Exercise goal:
Return exactly the lines of the records below, starting at the line that contains "Task: estimate the PET-OMat-S+D3(BJ)" and ending at the line that contains "A: The average volume per atom is 33.0", with both of those lines kept.

Data extract:
Q: What does r2SCAN+rVV10 give for alpha-SnSe?
A: The lattice parameter a is 11.58 Å, the lattice constant b is 4.126 Å, the lattice parameter c is 4.571 Å, the theoretical density is 6.014 g/cm^3, the mean NN distance is 2.753 Å and the shortest Se–neighbor distance in the first coordination shell is 2.753 Å.
In experiments on it, a = 11.516, b = 4.151, c = 4.446 Å (295 K, powder XRD, on the paper's own axes) and the density is 6.179 g/cm³ (orthorhombic, 300 K).

Q: What does HSE give for ScZr2Zn (space group I-4m2)?
A: The E_f is -0.03 eV atom⁻¹.

Task: estimate the GGA-PBEsol result for FrCdCl3 (space group Pm-3m).
Answer: static dielectric constant κ 11.4

Task: estimate the PET-OMat-S+D3(BJ) (machine-learned potential) result for YLiSe2 (space group P-3m1).
Answer: E_f -1.73 eV atom⁻¹

Q: What does HISS give for TaAlRu4 (space group F-43m)?
A: The average volume per atom is 14.7 Å³ per atom.

Q: What does PET-OMAD-S (machine-learned potential) give for Cs3RbLi2P2 (space group Pm)?
A: The average volume per atom is 33.0 Å³ per atom.

Task: estimate the MACE-MPA-0 (machine-learned potential) result for Ba2IrZnN (space group P4/mmm) (under uniaxial strain of +1% in the [110] direction).
Answer: average volume per atom 26.9 Å³ per atom

Q: What does GGA-PBEsol give for Y2ZnSi (space group Amm2) (cell parameters taken from Y2ZnAl)?
A: The calculated band gap Eg is 0.00 eV.

Task: estimate the LDA+SOC result for MgTe (space group Fm-3m) (biaxially strained by +1.5% in the (111) plane).
Answer: calculated band gap Eg 0.00 eV
Experiment gives unstrained MgTe (phase not stated) a band gap of 3.49 eV.

Q: What does GGA-PBEsol give for Hf4Co (space group I4/m) (at 6 gigapascals)?
A: The lowest zone-center optical phonon frequency (negative if imaginary) is 52.76 cm-1.

Task: estimate the optB88-vdW result for Au2SnSb (space group R-3m) (biaxially strained by -0.75% in the (11-20) plane).
Answer: average volume per atom 24.5 Å³ per atom

Q: What does r2SCAN+D3(BJ) give for RaBi2O6 (space group P-31m)?
A: The E_f is -1.50 eV atom⁻¹.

Problem solution:
Task: estimate the PET-OMat-S+D3(BJ) (machine-learned potential) result for YLiSe2 (space group P-3m1).
Answer: E_f -1.73 eV atom⁻¹

Q: What does HISS give for TaAlRu4 (space group F-43m)?
A: The average volume per atom is 14.7 Å³ per atom.

Q: What does PET-OMAD-S (machine-learned potential) give for Cs3RbLi2P2 (space group Pm)?
A: The average volume per atom is 33.0 Å³ per atom.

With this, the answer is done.